The smoking ordinance would have applied to Donna's Restaurant near the Airport Mall, but the business received an extension from the city. Owners Tim and Ariana Giamakidis plan to renovate the former art-supply store next door and turn it into a private club where people of legal age will be allowed to smoke.
They have until May 1 to do so, City Manager Dave Palmer said.
"They convinced me that they are actively pursuing a construction option," he said. "They came in with documentation and a plan where it's moving ahead."
A walled-off kitchen will separate the restaurant from the new Donna's Club. The restaurant and the club will have separate entrances, Ariana Giamakidis said.
"We have a lot of smokers who have been coming here for years and we wanted to accommodate them as well as the nonsmokers," she said. "I wanted to keep everybody happy."
The Giamakidises are waiting for permits to go through before construction begins and aren't sure yet what the cost of the project will be. People will have to apply for a free membership to eat at Donna's Club, they said. In the interim, smoking will be allowed in the restaurant.
Word of the change has already gotten out among the regulars at Donna's. Gary Severance, who was eating eggs and hash browns at the lunch counter Wednesday, said he'll be more likely to come to Donna's because smoking will be allowed.
"It should be up to the owner of the facility to say yes or no," he said. "It's more interference in private enterprise. We'll live with (the smoking ordinance). We just won't vote for the people who voted it in."
Across the room, Brownie Hunt said he quit eating at Juneau's airport when smoking was banned a few years ago.
"I come here a lot of times and don't smoke, but the point of it is that it's my option," he said.
His daughter Pam Hunt said she may be visiting Donna's more often with her father since smoking will be allowed.
"I quit smoking so I like to be in a place where there's not smoking so I'm not tempted to smoke," she said. "But I still think that people who do smoke should be able to go have a meal somewhere and not have to go outside for a cigarette."
For others, the smoking ban brings welcome relief. Cathy Boutin has asthma and advocated for the new law. She may have trouble catching her breath or be sent into a coughing fit after taking in one puff of tobacco smoke, she said.

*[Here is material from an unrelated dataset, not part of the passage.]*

12.27, 10.84], [-7.81, 7.37, 10.89], [-10.26, 7.26, 11.63], [1.65, 3.73, 11.95], [-7.01, 11.02, 11.82], [-7.83, 7.34, 12.59], [-6.11, 9.69, 12.59], [0.63, 5.21, 12.44], [-6.15, 12.29, 12.65], [0.79, 2.35, 12.62], [-6.9, 8.5, 13.51], [1.59, 6.43, 13.2], [3.25, 5.93, 13.63], [-8.72, 8.56, 13.48], [0.38, 3.82, 13.49], [-7.63, 10.79, 14.24], [-6.07, 7.35, 14.78], [-9.62, 7.31, 14.38], [-0.65, 3.64, 15.95], [1.72, 5.79, 14.85], [-6.95, 8.76, 15.32], [-8.76, 8.64, 15.28], [3.38, 6.19, 15.43], [0.75, 4.31, 15.17], [-5.94, 10.01, 15.98], [0.81, 2.63, 15.99], [-6.1, 12.1, 16.06], [-7.57, 7.35, 16.08], [0.01, 7.36, 7.02], [-3.47, 3.68, 6.99], [-1.72, 3.68, 6.99], [2.6, 7.36, 7.37], [-0.82, 2.29, 7.26], [-4.37, 5.06, 7.28], [-0.83, 5.06, 7.27], [0.84, 9.66, 7.26], [3.5, 8.53, 8.22], [-3.49, 6.18, 8.23], [-1.71, 6.2, 8.23], [1.72, 8.55, 8.23], [-0.01, 11.04, 8.13], [-2.6, 3.69, 9.38], [4.37, 7.37, 9.26], [0.84, 7.37, 9.26], [-0.0, 11.05, 9.88], [-3.47, 6.08, 10.02], [-1.73, 1.29, 10.01], [1.73, 8.65, 10.02], [-1.73, 6.08, 10.02], [-4.32, 4.9, 10.84], [-0.88, 2.46, 10.84], [0.88, 9.82, 10.84], [-0.88, 4.9, 10.84], [2.61, 7.37, 10.89], [0.01, 7.49, 11.5], [-3.51, 3.68, 11.8], [-1.82, 3.66, 11.75], [2.95, 7.39, 12.65], [-0.95, 2.7, 12.92], [-4.36, 5.04, 12.6], [-1.02, 4.7, 12.86], [0.79, 9.69, 12.57], [-1.89, 1.38, 13.81], [-3.6, 6.36, 13.44], [-1.9, 5.94, 13.79], [1.65, 8.38, 13.32], [-5.22, 3.7, 13.4], [-2.92, 3.65, 14.14], [4.28, 7.26, 14.24], [0.81, 7.34, 14.45], [-0.0, 11.0, 15.04], [-3.25, 5.94, 15.15], [3.45, 8.11, 15.52], [1.83, 8.69, 15.04], [-1.57, 6.49, 15.48], [-4.14, 4.63, 15.99], [-0.89, 2.0, 16.36], [1.04, 9.97, 15.9], [-0.52, 5.34, 16.19], [1.9, 7.15, 15.94], [-6.13, 11.61, 28.85], [1.68, 3.33, 28.64], [-7.43, 9.77, 26.57], [2.98, 5.17, 26.61], [-6.13, 11.61, 24.41], [1.68, 3.33, 24.41], [-7.39, 9.77, 22.24], [2.99, 5.18, 22.25], [-6.14, 11.67, 20.08], [1.74, 3.34, 20.11], [-7.49, 9.76, 17.77], [3.12, 5.27, 17.87], [-8.74, 7.93, 28.85], [4.28, 7.01, 28.64], [-4.83, 13.45, 26.57], [0.38, 1.49, 26.61], [-8.74, 7.93, 24.41], [4.28, 7.01, 24.41], [-4.83, 13.45, 22.23], [0.38, 1.52, 22.26], [-8.72, 7.95, 20.17], [4.34, 7.08, 20.02], [-4.75, 13.63, 17.68], [0.47, 1.55, 18.02], [1.68, 6.09, 28.85], [-0.93, 5.17, 28.64], [0.38, 4.25, 26.57], [0.38, 7.01, 26.61], [1.68, 6.09, 24.41], [-0.93, 5.17, 24.41], [0.38, 4.26, 22.23], [0.37, 7.02, 22.23], [1.72, 6.11, 20.06], [-0.91, 5.2, 20.05], [0.5, 4.19, 18.01], [0.59, 6.75, 17.7], [-0.93, 2.41, 28.85], [1.68, 8.85, 28.64], [2.98, 7.93, 26.57], [-2.23, 3.33, 26.61], [-0.93, 2.4, 24.41], [1.68, 8.85, 24.41], [3.01, 7.92, 22.25], [-2.23, 3.34, 22.22], [-0.95, 2.47, 20.04], [1.7, 8.82, 20.14], [2.99, 8.08, 17.92], [-2.5, 3.49, 17.21], [-0.93, 7.93, 28.85], [-3.53, 7.01, 28.64], [-2.23, 6.09, 26.57], [-2.23, 8.85, 26.61], [-0.93, 7.93, 24.41], [-3.53, 7.01, 24.41], [-2.25, 6.11, 22.2], [-2.25, 8.85, 22.2], [-0.93, 7.9, 20.0], [-3.57, 7.03, 19.96], [-2.24, 6.05, 17.86], [-2.17, 8.73, 17.74], [-3.53, 4.25, 28.85], [-0.93, 10.69, 28.64], [0.38, 9.77, 26.57], [-4.83, 5.17, 26.61], [-3.53, 4.25, 24.41], [-0.93, 10.69, 24.41], [0.36, 9.77, 22.23], [-4.81, 5.14, 22.25], [-3.5, 4.24, 19.99], [-1.01, 10.68, 20.09], [0.39, 9.73, 18.11], [-4.96, 5.26, 17.95], [-3.53, 9.77, 28.85], [-6.13, 8.85, 28.64], [-4.83, 7.93, 26.57], [-4.83, 10.69, 26.61], [-3.53, 9.77, 24.41], [-6.13, 8.85, 24.41], [-4.82, 7.94, 22.21], [-4.81, 10.69, 22.22], [-3.55, 9.76, 19.95], [-6.1, 8.88, 20.0], [-4.94, 8.02, 17.43], [-4.97, 10.84, 17.84], [-6.13, 6.09, 28.85], [-3.53, 12.53, 28.64], [-2.23, 11.61, 26.57], [-7.43, 7.01, 26.61], [-6.13, 6.09, 24.41], [-3.53, 12.53, 24.41], [-2.25, 11.61, 22.24], [-7.43, 7.01, 22.26], [-6.1, 6.07, 20.18], [-3.53, 12.52, 20.02], [-2.32, 11.52, 17.73], [-7.4, 7.0, 18.17]], "relaxed_positions_A": [[-5.2, 7.36, 7.02], [-3.47, 11.04, 6.99], [-1.72, 11.04, 6.99], [-2.61, 7.36, 7.37], [-0.82, 9.65, 7.26], [-4.37, 12.42, 7.28], [-6.03, 5.06, 7.27], [-4.37, 9.66, 7.26], [-1.71, 8.53, 8.22], [-8.7, 6.18, 8.23], [-6.91, 6.2, 8.23], [-3.49, 8.55, 8.23], [-5.21, 11.04, 8.13], [-2.6, 11.05, 9.38], [-0.84, 7.37, 9.26], [-4.36, 7.37, 9.26], [-5.21, 11.05, 9.88], [-3.47, 13.44, 10.02], [-1.73, 8.65, 10.01], [-3.47, 8.65, 10.02], [-6.94, 6.08, 10.02], [-4.32, 12.27, 10.84], [-0.88, 9.82, 10.84], [-4.32, 9.82, 10.84], [-6.09, 4.9, 10.84], [-2.6, 7.37, 10.89], [-5.32, 7.32, 11.59], [-3.49, 11.03, 11.83], [-1.8, 11.07, 11.78], [-2.4, 7.33, 12.66], [-0.98, 9.81, 12.65], [-4.37, 12.35, 12.61], [-6.11, 5.01, 12.6], [-4.38, 9.64, 12.57], [-1.88, 8.72, 13.64], [-3.49, 13.48, 13.5], [-6.89, 6.2, 13.51], [-3.62, 8.34, 13.41], [-5.19, 10.99, 13.38], [-2.54, 11.23, 14.21], [-0.86, 7.4, 14.28], [-4.32, 7.39, 14.81], [-5.28, 11.12, 14.99], [-3.48, 13.42, 15.34], [-1.62, 8.47, 15.42], [-3.32, 8.87, 15.09], [-6.93, 5.95, 15.32], [-4.29, 12.04, 16.02], [-0.7, 9.77, 16.11], [-4.17, 10.18, 15.9], [-5.93, 4.77, 16.09], [-2.95, 7.48, 16.09], [-10.4, 7.36, 7.02], [1.74, 3.68, 6.99], [-6.93, 11.04, 6.99], [-7.82, 7.36, 7.37], [-6.03, 9.65, 7.26], [0.84, 5.06, 7.28], [-6.03, 12.43, 7.27], [0.84, 2.3, 7.26], [-6.91, 8.53, 8.22], [1.72, 6.18, 8.23], [3.5, 6.2, 8.23], [-8.7, 8.55, 8.23], [-0.01, 3.68, 8.13], [2.61, 3.69, 9.38], [-6.04, 7.37, 9.26], [-9.57, 7.37, 9.26], [-0.0, 3.68, 9.88], [1.74, 6.08, 10.02], [-6.94, 8.65, 10.01], [-8.68, 8.65, 10.02], [3.48, 6.08, 10.02], [0.88, 4.9, 10.84], [-6.09, 9.82, 10.84], [0.88, 2.46, 10.84], [-6.09, 12.27, 10.84], [-7.81, 7.37, 10.89], [-10.26, 7.28, 11.63], [1.67, 3.71, 11.92], [-7.02, 11.02, 11.81], [-7.82, 7.35, 12.59], [-6.12, 9.7, 12.61], [0.69, 5.18, 12.46], [-6.15, 12.28, 12.65], [0.8, 2.36, 12.64], [-6.9, 8.5, 13.54], [1.6, 6.39, 13.25], [3.29, 5.97, 13.59], [-8.73, 8.55, 13.48], [0.33, 3.81, 13.53], [-7.67, 10.84, 14.24], [-6.07, 7.36, 14.8], [-9.61, 7.31, 14.45], [-0.6, 3.64, 16.05], [1.68, 5.81, 14.92], [-6.96, 8.76, 15.36], [-8.75, 8.66, 15.28], [3.39, 6.17, 15.42], [0.72, 4.3, 15.2], [-5.95, 10.02, 16.04], [0.79, 2.59, 16.03], [-6.07, 12.17, 16.1], [-7.61, 7.35, 16.12], [0.01, 7.36, 7.02], [-3.47, 3.68, 6.99], [-1.72, 3.68, 6.99], [2.6, 7.36, 7.37], [-0.82, 2.29, 7.26], [-4.37, 5.06, 7.28], [-0.83, 5.06, 7.27], [0.84, 9.66, 7.26], [3.5, 8.53, 8.22], [-3.49, 6.18, 8.23], [-1.71, 6.2, 8.23], [1.72, 8.55, 8.23], [-0.01, 11.04, 8.13], [-2.6, 3.69, 9.38], [4.37, 7.37, 9.26], [0.84, 7.37, 9.26], [-0.0, 11.05, 9.88], [-3.47, 6.08, 10.02], [-1.73, 1.29, 10.01], [1.73, 8.65, 10.02], [-1.73, 6.08, 10.02], [-4.32, 4.9, 10.84], [-0.88, 2.46, 10.84], [0.88, 9.82, 10.84], [-0.88, 4.9, 10.84], [2.61, 7.37, 10.89], [0.03, 7.5, 11.53], [-3.51, 3.69, 11.81], [-1.84, 3.67, 11.77], [2.89, 7.41, 12.64], [-0.95, 2.69, 12.92], [-4.37, 5.05, 12.61], [-1.01, 4.72, 12.86], [0.79, 9.7, 12.58], [-1.88, 1.37, 13.81], [-3.61, 6.35, 13.46], [-1.89, 5.98, 13.78], [1.65, 8.42, 13.37], [-5.21, 3.7, 13.42], [-2.92, 3.65, 14.15], [4.29, 7.26, 14.29], [0.83, 7.34, 14.49], [-0.02, 11.0, 15.07], [-3.27, 5.95, 15.18], [3.45, 8.12, 15.54], [1.83, 8.69, 15.09], [-1.58, 6.46, 15.51], [-4.14, 4.62, 16.03], [-0.89, 2.0, 16.41], [1.03, 9.99, 15.94], [-0.48, 5.34, 16.26], [1.93, 7.16, 16.01], [-6.08, 11.6, 28.98], [1.73, 3.32, 28.76], [-7.38, 9.76, 26.7], [3.03, 5.16, 26.73], [-6.08, 11.6, 24.53], [1.73, 3.32, 24.53], [-7.35, 9.75, 22.35], [3.04, 5.16, 22.36], [-6.08, 11.62, 20.18], [1.78, 3.3, 20.21], [-7.45, 9.67, 17.88], [3.18, 5.16, 18.0], [-8.68, 7.92, 28.98], [4.33, 7.0, 28.76], [-4.78, 13.44, 26.7], [0.43, 1.48, 26.73], [-8.68, 7.92, 24.53], [4.34, 7.0, 24.53], [-4.77, 13.43, 22.34], [0.44, 1.49, 22.37], [-8.68, 7.92, 20.23], [4.38, 7.03, 20.12], [-4.7, 13.59, 17.82], [0.45, 1.55, 18.1], [1.73, 6.08, 28.98], [-0.87, 5.16, 28.76], [0.43, 4.24, 26.7], [0.43, 7.0, 26.73], [1.73, 6.08, 24.53], [-0.87, 5.16, 24.53], [0.43, 4.25, 22.35], [0.43, 7.01, 22.36], [1.76, 6.09, 20.16], [-0.86, 5.19, 20.18], [0.54, 4.2, 18.1], [0.65, 6.74, 17.81], [-0.87, 2.4, 28.98], [1.73, 8.84, 28.76], [3.03, 7.92, 26.7], [-2.17, 3.32, 26.73], [-0.87, 2.4, 24.53], [1.73, 8.84, 24.53], [3.06, 7.91, 22.36], [-2.19, 3.33, 22.33], [-0.9, 2.44, 20.16], [1.74, 8.81, 20.22], [3.04, 8.03, 18.0], [-2.47, 3.48, 17.25], [-0.87, 7.92, 28.98], [-3.48, 7.0, 28.76], [-2.17, 6.08, 26.7], [-2.17, 8.84, 26.73], [-0.87, 7.92, 24.53], [-3.48, 7.0, 24.53], [-2.19, 6.1, 22.32], [-2.2, 8.84, 22.31], [-0.87, 7.88, 20.11], [-3.52, 7.01, 20.06], [-2.19, 6.03, 17.92], [-2.14, 8.72, 17.9], [-3.48, 4.24, 28.98], [-0.87, 10.68, 28.76], [0.43, 9.76, 26.7], [-4.78, 5.16, 26.73], [-3.48, 4.24, 24.53], [-0.87, 10.68, 24.53], [0.41, 9.76, 22.33], [-4.76, 5.13, 22.36], [-3.45, 4.22, 20.07], [-0.95, 10.66, 20.17], [0.42, 9.69, 18.15], [-4.92, 5.24, 18.01], [-3.48, 9.76, 28.98], [-6.08, 8.84, 28.76], [-4.78, 7.92, 26.7], [-4.78, 10.68, 26.73], [-3.48, 9.76, 24.53], [-6.08, 8.84, 24.53], [-4.77, 7.91, 22.33], [-4.76, 10.67, 22.34], [-3.5, 9.73, 20.05], [-6.04, 8.84, 20.11], [-4.86, 8.0, 17.62], [-4.93, 10.8, 17.91], [-6.08, 6.08, 28.98], [-3.48, 12.52, 28.76], [-2.17, 11.6, 26.7], [-7.38, 7.0, 26.73], [-6.08, 6.08, 24.53], [-3.48, 12.52, 24.53], [-2.19, 11.6, 22.35], [-7.39, 7.0, 22.37], [-6.06, 6.05, 20.27], [-3.47, 12.49, 20.13], [-2.28, 11.48, 17.81], [-7.36, 6.94, 18.2]], "largest_force_eV_per_A": 0.057}, "run_times": ["structure search with the learned potential PET-MAD and D3 (252 atoms): 869 s on 16 vCPUs (AMD EPYC).", "r²SCAN+rVV10 relaxation of a slab in our DFT code, 7 runs (96 to 252 atoms): 120 to 1,059 s each on 16 vCPUs (AMD EPYC).", "r²SCAN+rVV10 single point of a slab in our DFT code, 7 runs (96 to 252 atoms): 134 to 760 s each on 16 vCPUs (AMD EPYC, Intel Xeon)."]}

"I feel much more comfortable going out in public these days," she said. "There are restaurants that I could not go to before that I'll be trying out now, which is kind of an exciting prospect. I'm really looking forward to that."
The smoking ban also applies to cabs. James Harris, a taxi driver and one of the owners of Juneau Taxi and Tours and Metro Taxi, said last week he didn't expect a significant change in business. About 60 percent of his customers smoke, but they are usually in a cab for a short time - 10 to 15 minutes, he said.
"A lot of our drivers already don't smoke in the vehicles and a lot of our customers are asthmatic," he said. "All around, it's probably better for the customer."
A person caught smoking where it is prohibited faces a $50 fine under the new ordinance. The fine for a business starts at $200.